It’s all a bit too rich coming from Mr Barr when:
1. the only urban sprawl we have in Canberra can be found in the micro-block, big houses, no yards, narrow verged Labor and Greens approved suburbs of the Molongolo and Gungahlin. If we stuck with the garden city model used to design and develop the older suburbs in Belconnen, Woden, Weston Creek, and Tuggeranong we could integrate nature into the suburbs. These older suburbs have lots of parks, good sized blocks with room for trees and gardens, wildlife corridors, and remnants trees that give resident a real quality of life and support biodiversity,
2. the compact city model of development being forced on Canberra by Barr and Rattenbury never has, and never will, increase housing affordability. It stimulates out of control property speculation wherever it goes.
https://newclimateeconomy.report/workingpapers/wp-content/uploads/sites/5/2017/09/NCE2017_OECD_CompactUrbanGrowth_02012018.pdf
http://www.newgeography.com/content/005183-what-price-urban-density

The author needs to understand the difference between “urban sprawl” and balancing different types of development in a growing city.

Jacka is at the edge of possible development in the ACT and has been planned for residential development for decades.

Unless people are suggesting that the city should stop growing entirely, it’s sensible to use these older rural land for housing, so that we can provide a mix of housing options. Not everyone wants to live in a high density apartment.
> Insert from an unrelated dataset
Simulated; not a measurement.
{"formula": "Cs3Li2CeBr8", "space_group": "P-3m1", "property": "orbital make-up of the electronic states", "method": {"name": "r²SCAN+U (U = 1 eV on Ce), with Löwdin's projections of the states", "program": "dft", "known_error": "We haven't tested it with a U on an f shell, and without a U another choice of orbitals often changes a share by 10 to 60% of itself, and typically moves a centre by 0.1 eV, or by 0.3 for an early metal's d and 0.7 for a metal's p."}, "notes": ["The DFT code projects the states on free atoms' orbitals, made orthogonal by Löwdin's method, and our own script averages over energy, so counts and shares are approximate.", "A shell's centre is the mean energy of the middle 80% of its filled states, over all its element's atoms, and its marks are the means around their 10% and 90% points. Its count includes its share of the bonds, so a formally empty shell has one too.", "Energies are from the valence-band top, and states are counted down to −12 eV, or −17 for Cs 5p, Ce 5d and Br 4p. A shell may have gaps between its marks, so its centre is a mean and needn't be a level. Weight in a distant band can pull a mark far out, and the centre too.", "The U lowers the filled states of the shell that it acts on and raises the empty ones, so these figures depend on its size.", "The shares of the highest filled and the lowest empty state are means over any states that are degenerate with them. Those within 0.3 eV can differ, since a flatter band nearby can outweigh that state.", "The rest of the states lies in shells that aren't named, such as most elements' outer s, or in no orbital, as between the atoms. Most metals' empty p shells aren't projected on, so their neighbours' counts and shares take in part of that weight.", "The empty d shell of Cs isn't projected on, so the other atoms' shares take in part of that weight.", "The d shell of Ce is wide enough to take in part of the neighbours' states, so its weight in the filled states can be too high.", "These states are calculated without spin–orbit coupling, which would split Br 4p, Ce 4f and Cs 5p.", "The remaining notes are on the crystal's structure and ground state.", "In our tests on UO₂, CeO₂ and CeF₃, the gap in r²SCAN+U was about 1 to 3 eV too narrow (against the measured gaps in Chen and Kaltsoyannis, J. Phys. Chem. C 126, 11426, 2022; Lukens et al., Chemical Science, 2023; and Itoh et al., Journal of Luminescence, 2009).", "r²SCAN+U can choose the wrong magnetic order, or give one to a crystal that really has none."], "caution": "The crystal's structure or ground state is in some doubt; see the notes after the results.", "structure": {"cell": {"a": 7.889, "c": 10.168}, "sites": [["Cs", "1a", 0, 0, 0], ["Cs", "2d", "1/3", "2/3", 0.3611], ["Li", "2d", "1/3", "2/3", 0.799], ["Ce", "1b", 0, 0, 0.5], ["Br", "2d", "1/3", "2/3", 0.0291], ["Br", "6i", 0.169, 0.831, 0.6714]], "relaxed_in": "r²SCAN+U (U = 1 eV on Ce)", "starting_structure": "a calculated one from the Alexandria database"}, "values": {"filled_shells": {"Cs 5p": {"electrons_per_atom": 6.0, "centre_eV": -7.6, "lower_mark_eV": -7.7, "upper_mark_eV": -7.5}, "Ce 5d": {"electrons_per_atom": 1.7, "centre_eV": null, "lower_mark_eV": null, "upper_mark_eV": -2.4}, "Ce 4f": {"electrons_per_atom": 1.2, "centre_eV": -0.16, "lower_mark_eV": -2.0, "upper_mark_eV": 0.0}, "Br 4p": {"electrons_per_atom": 5.6, "centre_eV": -1.96, "lower_mark_eV": -3.2, "upper_mark_eV": -0.5}}, "shares_within_0.3_eV_of_the_valence_band_top_percent": {"Br 4p": 66, "Ce 4f": 33, "the rest": 1}, "shares_within_0.3_eV_of_the_conduction_band_bottom_percent": {"Ce 4f": 96, "Br 4p": 3, "the rest": 1}, "shares_of_the_highest_filled_state_percent": {"Ce 4f": 100}, "shares_of_the_lowest_empty_state_percent": {"Ce 4f": 96, "Br 4p": 2, "the rest": 1}, "other_spins_edge_below_the_valence_band_top_eV": 0.22, "other_spins_edge_above_the_conduction_band_bottom_eV": 0.86, "top_and_bottom_have_opposite_spins": false}, "ground_state": {"method": "r²SCAN+U", "program": "dft", "energy_above_hull_meV_per_atom": 61, "magnetic_order": "ferromagnetic", "kind_of_order_is_decided_in_this_method": false}, "notes_on_the_results": {"notes": ["Part of Ce 5d lies far down, among the s bands, which pull its lower mark down to −14.3 eV, and can pull its centre too, which comes out at −4.10 eV, so neither is given as a value.", "The highest energy at which Cs 5p holds most of the states is −7.46 eV, and the next band begins 3.60 eV above that.", "The remaining notes are on the crystal's structure and ground state.", "The magnetic order is undecided, since the lowest states are too close to rank with confidence. The spins lie 7.9 Å or more apart and hardly couple, so they would be paramagnetic at all but the lowest temperatures.", "The electrons with a U may settle in several states, and this is the lowest that a search found in this cell."]}, "run_times": {"this_property": ["r²SCAN+U single point with density of states (14 atoms, 48 k-points, 384-point k-mesh for the density of states, spin-polarised): 65 s on 16 vCPUs (Intel Xeon)."]}}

The attempted use of “heritage” and environmental concerns here strongly smells of self interest rather than actual concern.

Significant amounts of the land in these outer Gungahlin areas have already been set aside to protect heritage and environmental values and there is no further development possible in the area beyond.

A whole of government approach would actually recognise that this area is perfect for residential development and balances competing needs well, allowing other far more significant areas to be protected.

If you’re against “urban sprawl”, then you would support development here, because the alternatives are far worse.